**Work item:**
Only the lines from the top of the data through the one with "Ge -3.128 -1.825 -5.575" are to be written out, each exactly as it stands.

[Records supplied]

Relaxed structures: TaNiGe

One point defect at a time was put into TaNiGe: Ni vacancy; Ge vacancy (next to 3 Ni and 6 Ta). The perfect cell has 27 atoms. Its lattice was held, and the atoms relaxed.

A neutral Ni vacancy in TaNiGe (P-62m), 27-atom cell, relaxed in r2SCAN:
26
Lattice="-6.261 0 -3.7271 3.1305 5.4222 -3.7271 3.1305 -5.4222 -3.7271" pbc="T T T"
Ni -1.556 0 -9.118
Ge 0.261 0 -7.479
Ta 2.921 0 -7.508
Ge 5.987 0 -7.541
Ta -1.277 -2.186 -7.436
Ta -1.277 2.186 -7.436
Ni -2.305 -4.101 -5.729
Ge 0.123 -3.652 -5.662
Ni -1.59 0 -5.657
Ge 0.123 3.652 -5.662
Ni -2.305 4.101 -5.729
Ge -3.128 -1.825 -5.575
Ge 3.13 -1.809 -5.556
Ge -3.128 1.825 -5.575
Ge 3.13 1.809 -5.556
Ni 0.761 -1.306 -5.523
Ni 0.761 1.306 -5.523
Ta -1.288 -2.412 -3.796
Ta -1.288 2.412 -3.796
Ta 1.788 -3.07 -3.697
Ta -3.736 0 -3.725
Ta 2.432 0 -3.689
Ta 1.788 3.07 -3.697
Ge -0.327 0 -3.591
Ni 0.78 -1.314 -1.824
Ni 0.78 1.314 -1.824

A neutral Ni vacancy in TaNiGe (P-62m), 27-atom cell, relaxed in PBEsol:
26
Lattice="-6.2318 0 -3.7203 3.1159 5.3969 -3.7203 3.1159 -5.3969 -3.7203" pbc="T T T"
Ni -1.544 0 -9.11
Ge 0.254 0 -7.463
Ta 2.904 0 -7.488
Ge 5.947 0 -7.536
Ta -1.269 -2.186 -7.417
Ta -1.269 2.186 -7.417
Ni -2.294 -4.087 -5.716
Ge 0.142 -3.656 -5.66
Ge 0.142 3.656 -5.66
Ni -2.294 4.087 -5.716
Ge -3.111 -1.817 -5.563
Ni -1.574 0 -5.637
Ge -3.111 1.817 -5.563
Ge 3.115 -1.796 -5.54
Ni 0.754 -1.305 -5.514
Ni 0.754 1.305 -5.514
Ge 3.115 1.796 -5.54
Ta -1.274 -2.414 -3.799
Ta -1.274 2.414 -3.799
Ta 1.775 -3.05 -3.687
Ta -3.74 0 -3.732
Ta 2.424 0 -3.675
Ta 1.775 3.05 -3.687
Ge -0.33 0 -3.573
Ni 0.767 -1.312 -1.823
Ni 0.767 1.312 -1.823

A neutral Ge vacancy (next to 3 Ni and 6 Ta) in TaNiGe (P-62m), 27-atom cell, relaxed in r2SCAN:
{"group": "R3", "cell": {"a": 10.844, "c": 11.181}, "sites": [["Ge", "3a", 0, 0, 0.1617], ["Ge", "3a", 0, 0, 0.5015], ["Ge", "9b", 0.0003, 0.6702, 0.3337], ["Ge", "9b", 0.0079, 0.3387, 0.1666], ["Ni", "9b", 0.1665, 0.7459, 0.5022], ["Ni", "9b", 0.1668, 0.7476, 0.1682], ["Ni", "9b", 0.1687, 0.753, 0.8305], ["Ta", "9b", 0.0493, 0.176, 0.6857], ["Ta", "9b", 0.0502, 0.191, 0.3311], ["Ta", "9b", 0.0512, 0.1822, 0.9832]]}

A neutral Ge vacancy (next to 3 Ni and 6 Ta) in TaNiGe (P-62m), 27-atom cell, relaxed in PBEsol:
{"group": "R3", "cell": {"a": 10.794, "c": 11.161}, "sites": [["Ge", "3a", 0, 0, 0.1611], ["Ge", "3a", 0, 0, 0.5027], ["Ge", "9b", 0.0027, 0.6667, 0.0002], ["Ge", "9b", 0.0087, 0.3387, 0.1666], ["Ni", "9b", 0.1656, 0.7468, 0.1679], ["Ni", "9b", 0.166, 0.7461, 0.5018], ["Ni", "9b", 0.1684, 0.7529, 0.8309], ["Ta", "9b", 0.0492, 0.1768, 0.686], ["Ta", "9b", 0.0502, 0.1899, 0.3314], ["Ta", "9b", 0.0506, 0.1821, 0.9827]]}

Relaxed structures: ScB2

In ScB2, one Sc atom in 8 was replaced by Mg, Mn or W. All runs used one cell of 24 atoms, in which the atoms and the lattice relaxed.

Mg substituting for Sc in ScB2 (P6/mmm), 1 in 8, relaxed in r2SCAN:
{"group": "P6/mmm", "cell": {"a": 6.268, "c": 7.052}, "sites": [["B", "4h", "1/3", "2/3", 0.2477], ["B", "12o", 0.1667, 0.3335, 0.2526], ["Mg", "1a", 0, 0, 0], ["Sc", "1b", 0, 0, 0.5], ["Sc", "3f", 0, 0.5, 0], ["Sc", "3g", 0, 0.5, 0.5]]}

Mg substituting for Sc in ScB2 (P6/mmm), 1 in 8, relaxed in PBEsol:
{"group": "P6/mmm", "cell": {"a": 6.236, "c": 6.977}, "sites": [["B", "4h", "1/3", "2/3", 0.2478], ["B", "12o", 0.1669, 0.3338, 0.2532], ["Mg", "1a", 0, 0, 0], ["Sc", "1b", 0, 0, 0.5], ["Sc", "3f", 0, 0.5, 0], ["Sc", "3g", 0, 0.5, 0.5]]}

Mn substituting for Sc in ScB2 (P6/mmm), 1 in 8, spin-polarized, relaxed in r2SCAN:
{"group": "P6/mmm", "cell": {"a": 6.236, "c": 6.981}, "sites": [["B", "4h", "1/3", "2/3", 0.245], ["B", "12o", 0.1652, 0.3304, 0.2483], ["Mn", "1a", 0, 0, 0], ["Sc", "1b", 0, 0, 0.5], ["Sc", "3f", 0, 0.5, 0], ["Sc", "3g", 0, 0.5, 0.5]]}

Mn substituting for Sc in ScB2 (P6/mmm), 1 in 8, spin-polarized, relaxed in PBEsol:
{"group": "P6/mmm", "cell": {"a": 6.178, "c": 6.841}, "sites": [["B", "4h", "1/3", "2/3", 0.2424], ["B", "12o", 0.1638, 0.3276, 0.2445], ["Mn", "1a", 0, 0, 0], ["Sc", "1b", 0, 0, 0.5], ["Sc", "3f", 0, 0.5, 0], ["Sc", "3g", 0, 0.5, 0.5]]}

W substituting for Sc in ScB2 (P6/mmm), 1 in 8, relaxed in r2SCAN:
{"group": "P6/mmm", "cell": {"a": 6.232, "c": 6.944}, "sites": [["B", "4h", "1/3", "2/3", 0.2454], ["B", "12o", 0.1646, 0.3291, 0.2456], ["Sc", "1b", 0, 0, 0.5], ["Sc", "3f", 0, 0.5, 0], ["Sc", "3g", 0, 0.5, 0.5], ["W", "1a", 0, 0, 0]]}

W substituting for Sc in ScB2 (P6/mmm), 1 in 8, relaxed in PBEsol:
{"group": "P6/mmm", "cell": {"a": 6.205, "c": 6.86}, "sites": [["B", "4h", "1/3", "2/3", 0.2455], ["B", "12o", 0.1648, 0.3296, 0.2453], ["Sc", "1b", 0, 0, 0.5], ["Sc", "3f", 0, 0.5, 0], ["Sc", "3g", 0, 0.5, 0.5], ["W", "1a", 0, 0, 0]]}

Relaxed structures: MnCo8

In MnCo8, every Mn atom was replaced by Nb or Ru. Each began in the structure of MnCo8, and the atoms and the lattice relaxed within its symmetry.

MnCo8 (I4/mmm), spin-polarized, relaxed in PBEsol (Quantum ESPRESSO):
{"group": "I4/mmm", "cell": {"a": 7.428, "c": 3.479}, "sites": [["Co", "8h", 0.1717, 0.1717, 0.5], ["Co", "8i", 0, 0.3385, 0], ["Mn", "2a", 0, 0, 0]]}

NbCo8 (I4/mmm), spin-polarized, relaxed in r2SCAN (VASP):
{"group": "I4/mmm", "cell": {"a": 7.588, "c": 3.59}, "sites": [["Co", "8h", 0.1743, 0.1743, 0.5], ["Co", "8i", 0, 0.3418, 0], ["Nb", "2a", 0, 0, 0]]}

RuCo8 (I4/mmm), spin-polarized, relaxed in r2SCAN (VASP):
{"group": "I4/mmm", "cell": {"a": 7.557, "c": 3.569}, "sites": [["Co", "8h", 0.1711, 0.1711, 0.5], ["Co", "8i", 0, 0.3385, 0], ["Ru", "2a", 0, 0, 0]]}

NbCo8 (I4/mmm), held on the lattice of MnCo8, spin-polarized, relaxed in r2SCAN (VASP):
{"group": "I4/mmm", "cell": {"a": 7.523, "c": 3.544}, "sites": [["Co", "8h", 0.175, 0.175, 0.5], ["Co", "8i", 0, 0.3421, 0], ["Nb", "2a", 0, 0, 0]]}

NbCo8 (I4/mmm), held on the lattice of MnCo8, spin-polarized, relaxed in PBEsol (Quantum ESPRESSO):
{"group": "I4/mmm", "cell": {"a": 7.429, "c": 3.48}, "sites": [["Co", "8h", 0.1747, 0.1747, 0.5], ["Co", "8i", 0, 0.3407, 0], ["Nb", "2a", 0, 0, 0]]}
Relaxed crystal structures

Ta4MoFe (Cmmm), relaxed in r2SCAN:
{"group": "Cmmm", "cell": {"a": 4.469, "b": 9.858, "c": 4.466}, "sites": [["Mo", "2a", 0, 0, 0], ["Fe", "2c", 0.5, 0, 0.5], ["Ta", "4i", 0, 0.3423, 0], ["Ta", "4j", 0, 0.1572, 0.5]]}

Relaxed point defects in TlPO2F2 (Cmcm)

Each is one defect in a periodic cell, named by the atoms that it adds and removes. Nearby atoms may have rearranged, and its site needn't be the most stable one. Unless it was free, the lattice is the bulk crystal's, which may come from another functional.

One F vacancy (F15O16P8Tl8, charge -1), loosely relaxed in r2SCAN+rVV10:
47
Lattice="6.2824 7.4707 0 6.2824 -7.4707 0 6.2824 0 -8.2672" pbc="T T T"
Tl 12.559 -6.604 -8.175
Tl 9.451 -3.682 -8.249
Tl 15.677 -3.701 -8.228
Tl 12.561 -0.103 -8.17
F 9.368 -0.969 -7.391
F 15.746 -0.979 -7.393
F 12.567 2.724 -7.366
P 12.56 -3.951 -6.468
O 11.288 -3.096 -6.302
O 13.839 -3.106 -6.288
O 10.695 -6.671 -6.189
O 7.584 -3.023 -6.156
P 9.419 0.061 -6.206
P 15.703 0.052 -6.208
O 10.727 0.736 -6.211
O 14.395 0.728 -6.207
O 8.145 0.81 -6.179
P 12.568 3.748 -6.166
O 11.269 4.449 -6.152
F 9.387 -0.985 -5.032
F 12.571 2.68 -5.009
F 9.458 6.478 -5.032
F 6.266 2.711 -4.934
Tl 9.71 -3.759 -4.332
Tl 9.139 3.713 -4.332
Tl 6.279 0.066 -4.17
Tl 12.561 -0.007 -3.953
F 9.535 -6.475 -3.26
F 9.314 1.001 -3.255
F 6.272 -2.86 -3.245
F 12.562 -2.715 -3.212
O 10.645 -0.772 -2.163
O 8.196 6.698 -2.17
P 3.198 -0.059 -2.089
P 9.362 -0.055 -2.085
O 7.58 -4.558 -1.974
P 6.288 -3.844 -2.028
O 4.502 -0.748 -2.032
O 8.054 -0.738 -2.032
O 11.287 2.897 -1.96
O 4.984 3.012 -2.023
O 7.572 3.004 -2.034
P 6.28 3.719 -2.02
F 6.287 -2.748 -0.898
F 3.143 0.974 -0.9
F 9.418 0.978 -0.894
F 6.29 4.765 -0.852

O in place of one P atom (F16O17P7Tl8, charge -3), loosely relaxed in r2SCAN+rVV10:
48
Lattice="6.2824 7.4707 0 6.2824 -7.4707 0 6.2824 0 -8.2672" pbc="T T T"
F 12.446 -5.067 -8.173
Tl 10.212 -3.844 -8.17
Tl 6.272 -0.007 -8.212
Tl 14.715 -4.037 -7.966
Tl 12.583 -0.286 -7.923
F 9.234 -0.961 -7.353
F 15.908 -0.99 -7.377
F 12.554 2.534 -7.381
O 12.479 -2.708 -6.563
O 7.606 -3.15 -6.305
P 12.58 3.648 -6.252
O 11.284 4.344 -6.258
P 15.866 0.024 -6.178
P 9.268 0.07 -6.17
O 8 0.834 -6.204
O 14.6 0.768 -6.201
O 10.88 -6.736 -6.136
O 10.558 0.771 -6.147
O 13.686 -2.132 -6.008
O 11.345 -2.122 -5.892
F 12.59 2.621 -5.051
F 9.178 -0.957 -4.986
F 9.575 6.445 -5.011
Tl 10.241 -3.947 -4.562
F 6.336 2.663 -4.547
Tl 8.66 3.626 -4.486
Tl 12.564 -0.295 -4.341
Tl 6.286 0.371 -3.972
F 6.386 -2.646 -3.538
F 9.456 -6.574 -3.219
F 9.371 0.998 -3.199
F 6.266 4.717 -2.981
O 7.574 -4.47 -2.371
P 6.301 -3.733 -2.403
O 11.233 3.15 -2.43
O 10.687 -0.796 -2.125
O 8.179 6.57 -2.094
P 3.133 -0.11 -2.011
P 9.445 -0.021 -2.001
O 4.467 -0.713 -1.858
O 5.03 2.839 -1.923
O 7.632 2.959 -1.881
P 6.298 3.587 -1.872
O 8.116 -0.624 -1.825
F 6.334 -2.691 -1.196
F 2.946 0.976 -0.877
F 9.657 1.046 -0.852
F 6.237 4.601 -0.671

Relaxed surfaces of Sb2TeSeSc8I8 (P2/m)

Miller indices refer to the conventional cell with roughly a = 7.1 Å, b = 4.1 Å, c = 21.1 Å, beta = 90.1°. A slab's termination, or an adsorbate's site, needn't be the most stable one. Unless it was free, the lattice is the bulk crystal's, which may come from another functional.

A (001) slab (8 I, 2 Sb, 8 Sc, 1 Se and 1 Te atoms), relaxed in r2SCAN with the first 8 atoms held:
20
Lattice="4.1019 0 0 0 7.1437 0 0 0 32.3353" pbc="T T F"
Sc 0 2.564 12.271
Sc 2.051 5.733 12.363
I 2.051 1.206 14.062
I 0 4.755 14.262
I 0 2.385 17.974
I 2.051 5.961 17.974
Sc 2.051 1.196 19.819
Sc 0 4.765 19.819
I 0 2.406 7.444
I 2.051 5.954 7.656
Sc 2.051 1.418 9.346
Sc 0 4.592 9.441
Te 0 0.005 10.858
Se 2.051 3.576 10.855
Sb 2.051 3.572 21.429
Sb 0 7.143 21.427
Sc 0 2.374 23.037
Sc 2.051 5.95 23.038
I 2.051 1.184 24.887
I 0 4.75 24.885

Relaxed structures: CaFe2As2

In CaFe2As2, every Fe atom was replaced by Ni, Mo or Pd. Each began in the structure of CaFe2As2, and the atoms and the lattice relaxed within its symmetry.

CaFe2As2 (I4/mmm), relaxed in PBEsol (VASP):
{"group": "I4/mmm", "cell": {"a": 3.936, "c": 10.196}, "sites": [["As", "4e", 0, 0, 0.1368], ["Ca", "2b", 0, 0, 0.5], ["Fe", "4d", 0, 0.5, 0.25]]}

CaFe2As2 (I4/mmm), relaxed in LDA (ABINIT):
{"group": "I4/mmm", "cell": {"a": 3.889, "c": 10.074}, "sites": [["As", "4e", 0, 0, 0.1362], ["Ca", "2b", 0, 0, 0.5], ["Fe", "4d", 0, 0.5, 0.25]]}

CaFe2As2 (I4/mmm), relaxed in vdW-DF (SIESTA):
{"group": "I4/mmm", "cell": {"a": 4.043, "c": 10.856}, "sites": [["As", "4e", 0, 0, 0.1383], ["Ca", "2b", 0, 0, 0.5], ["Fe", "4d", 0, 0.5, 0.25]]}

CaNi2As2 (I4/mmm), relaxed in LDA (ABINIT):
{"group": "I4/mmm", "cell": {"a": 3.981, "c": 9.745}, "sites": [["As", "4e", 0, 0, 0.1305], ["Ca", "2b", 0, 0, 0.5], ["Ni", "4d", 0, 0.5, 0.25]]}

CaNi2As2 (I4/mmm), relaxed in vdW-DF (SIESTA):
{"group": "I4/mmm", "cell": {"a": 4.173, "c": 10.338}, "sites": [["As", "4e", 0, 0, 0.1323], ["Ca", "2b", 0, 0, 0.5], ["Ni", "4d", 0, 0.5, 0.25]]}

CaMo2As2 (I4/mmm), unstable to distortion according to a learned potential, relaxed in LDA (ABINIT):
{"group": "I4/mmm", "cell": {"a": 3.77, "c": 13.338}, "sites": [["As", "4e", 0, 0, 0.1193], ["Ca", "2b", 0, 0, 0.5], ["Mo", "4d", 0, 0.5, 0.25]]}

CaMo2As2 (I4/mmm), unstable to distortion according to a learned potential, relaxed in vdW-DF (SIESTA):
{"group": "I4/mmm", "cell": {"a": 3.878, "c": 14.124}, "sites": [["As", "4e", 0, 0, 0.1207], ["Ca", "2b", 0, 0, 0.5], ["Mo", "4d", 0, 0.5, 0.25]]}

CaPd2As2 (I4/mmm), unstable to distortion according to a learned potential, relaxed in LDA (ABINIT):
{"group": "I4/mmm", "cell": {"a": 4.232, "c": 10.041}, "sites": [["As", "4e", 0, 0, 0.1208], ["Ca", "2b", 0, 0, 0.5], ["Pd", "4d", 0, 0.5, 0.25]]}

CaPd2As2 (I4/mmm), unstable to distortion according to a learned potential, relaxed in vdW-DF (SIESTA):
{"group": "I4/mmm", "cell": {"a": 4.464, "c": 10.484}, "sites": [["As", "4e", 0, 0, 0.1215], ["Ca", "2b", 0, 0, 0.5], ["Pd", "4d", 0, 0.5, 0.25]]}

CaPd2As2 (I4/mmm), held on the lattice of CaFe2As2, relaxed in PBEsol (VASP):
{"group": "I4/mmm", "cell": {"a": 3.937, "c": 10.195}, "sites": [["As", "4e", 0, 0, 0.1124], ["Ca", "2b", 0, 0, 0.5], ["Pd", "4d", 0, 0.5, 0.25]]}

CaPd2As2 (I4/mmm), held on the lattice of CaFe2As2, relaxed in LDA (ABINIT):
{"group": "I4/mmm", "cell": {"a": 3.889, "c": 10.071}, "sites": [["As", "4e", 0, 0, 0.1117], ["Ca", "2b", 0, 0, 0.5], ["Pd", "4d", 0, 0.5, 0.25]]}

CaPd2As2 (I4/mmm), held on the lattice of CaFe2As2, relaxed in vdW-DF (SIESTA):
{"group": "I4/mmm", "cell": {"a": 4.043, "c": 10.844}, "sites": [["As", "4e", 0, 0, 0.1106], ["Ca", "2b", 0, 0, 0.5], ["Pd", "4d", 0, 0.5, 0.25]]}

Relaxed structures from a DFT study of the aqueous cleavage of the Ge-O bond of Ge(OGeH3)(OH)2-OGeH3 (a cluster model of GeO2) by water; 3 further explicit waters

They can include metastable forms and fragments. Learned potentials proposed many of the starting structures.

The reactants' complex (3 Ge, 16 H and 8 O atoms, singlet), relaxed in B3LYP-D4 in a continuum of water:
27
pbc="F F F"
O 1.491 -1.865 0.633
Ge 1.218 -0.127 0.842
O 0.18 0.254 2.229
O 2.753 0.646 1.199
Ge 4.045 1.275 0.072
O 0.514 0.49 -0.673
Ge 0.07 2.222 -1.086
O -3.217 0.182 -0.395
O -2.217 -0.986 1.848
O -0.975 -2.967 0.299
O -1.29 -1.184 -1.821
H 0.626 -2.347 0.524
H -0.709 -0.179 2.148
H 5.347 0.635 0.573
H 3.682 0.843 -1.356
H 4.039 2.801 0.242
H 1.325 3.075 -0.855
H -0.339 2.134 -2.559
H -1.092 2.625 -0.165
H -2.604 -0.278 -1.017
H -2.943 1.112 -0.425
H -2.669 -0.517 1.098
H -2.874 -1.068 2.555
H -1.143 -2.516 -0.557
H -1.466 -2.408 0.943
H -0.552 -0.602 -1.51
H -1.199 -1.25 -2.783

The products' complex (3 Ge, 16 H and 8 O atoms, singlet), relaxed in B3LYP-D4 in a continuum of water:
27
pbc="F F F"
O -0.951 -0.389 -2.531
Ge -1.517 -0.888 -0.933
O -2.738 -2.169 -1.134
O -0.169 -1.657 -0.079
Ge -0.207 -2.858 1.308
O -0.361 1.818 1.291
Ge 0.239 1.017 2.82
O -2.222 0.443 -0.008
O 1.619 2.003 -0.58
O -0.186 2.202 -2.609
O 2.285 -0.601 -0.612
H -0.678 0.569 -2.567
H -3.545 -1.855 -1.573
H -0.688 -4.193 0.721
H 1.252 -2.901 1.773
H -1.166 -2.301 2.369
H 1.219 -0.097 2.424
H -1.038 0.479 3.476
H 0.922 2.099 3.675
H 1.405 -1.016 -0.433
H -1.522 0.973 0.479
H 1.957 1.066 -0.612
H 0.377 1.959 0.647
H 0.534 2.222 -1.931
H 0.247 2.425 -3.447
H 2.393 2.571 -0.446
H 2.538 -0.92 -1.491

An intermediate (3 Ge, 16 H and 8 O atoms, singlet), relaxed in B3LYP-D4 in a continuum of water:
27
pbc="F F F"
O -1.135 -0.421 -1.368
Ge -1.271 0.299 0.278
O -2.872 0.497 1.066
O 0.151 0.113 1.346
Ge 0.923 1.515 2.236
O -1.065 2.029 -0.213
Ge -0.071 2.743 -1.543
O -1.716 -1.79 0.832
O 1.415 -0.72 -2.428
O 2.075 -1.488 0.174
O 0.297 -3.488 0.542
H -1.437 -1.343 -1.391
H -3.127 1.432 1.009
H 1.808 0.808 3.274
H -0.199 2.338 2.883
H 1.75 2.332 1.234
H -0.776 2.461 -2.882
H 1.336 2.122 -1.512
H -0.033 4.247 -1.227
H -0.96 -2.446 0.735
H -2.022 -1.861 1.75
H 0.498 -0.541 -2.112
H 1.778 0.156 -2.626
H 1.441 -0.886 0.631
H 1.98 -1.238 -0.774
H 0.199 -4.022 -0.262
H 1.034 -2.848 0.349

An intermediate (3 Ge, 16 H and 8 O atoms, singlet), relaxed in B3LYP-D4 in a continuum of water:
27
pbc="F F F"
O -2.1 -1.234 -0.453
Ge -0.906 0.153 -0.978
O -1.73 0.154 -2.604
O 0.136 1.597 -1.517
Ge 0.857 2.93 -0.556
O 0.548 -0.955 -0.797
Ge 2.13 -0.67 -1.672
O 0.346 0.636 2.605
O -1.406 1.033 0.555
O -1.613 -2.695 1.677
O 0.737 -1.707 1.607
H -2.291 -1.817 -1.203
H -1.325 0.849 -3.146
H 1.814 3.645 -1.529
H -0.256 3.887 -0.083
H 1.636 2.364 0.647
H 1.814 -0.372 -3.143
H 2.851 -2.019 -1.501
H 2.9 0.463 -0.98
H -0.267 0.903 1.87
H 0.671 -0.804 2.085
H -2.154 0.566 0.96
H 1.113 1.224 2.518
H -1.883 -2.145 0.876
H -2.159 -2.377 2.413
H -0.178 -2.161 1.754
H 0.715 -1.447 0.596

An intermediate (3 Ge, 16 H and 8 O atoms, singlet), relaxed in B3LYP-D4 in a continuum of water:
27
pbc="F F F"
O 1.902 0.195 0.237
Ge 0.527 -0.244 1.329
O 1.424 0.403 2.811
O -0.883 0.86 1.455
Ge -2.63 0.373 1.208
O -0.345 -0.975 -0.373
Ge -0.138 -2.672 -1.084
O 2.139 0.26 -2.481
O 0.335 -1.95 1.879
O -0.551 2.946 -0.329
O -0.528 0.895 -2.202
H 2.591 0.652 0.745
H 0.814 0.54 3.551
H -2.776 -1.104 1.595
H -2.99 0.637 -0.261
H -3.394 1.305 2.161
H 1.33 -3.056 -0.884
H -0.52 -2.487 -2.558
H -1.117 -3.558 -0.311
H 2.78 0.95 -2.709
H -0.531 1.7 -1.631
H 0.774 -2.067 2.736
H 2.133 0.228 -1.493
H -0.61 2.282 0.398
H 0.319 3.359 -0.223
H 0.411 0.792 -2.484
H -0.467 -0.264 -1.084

[/Records supplied]

**Written solution:**
Relaxed structures: TaNiGe

One point defect at a time was put into TaNiGe: Ni vacancy; Ge vacancy (next to 3 Ni and 6 Ta). The perfect cell has 27 atoms. Its lattice was held, and the atoms relaxed.

A neutral Ni vacancy in TaNiGe (P-62m), 27-atom cell, relaxed in r2SCAN:
26
Lattice="-6.261 0 -3.7271 3.1305 5.4222 -3.7271 3.1305 -5.4222 -3.7271" pbc="T T T"
Ni -1.556 0 -9.118
Ge 0.261 0 -7.479
Ta 2.921 0 -7.508
Ge 5.987 0 -7.541
Ta -1.277 -2.186 -7.436
Ta -1.277 2.186 -7.436
Ni -2.305 -4.101 -5.729
Ge 0.123 -3.652 -5.662
Ni -1.59 0 -5.657
Ge 0.123 3.652 -5.662
Ni -2.305 4.101 -5.729
Ge -3.128 -1.825 -5.575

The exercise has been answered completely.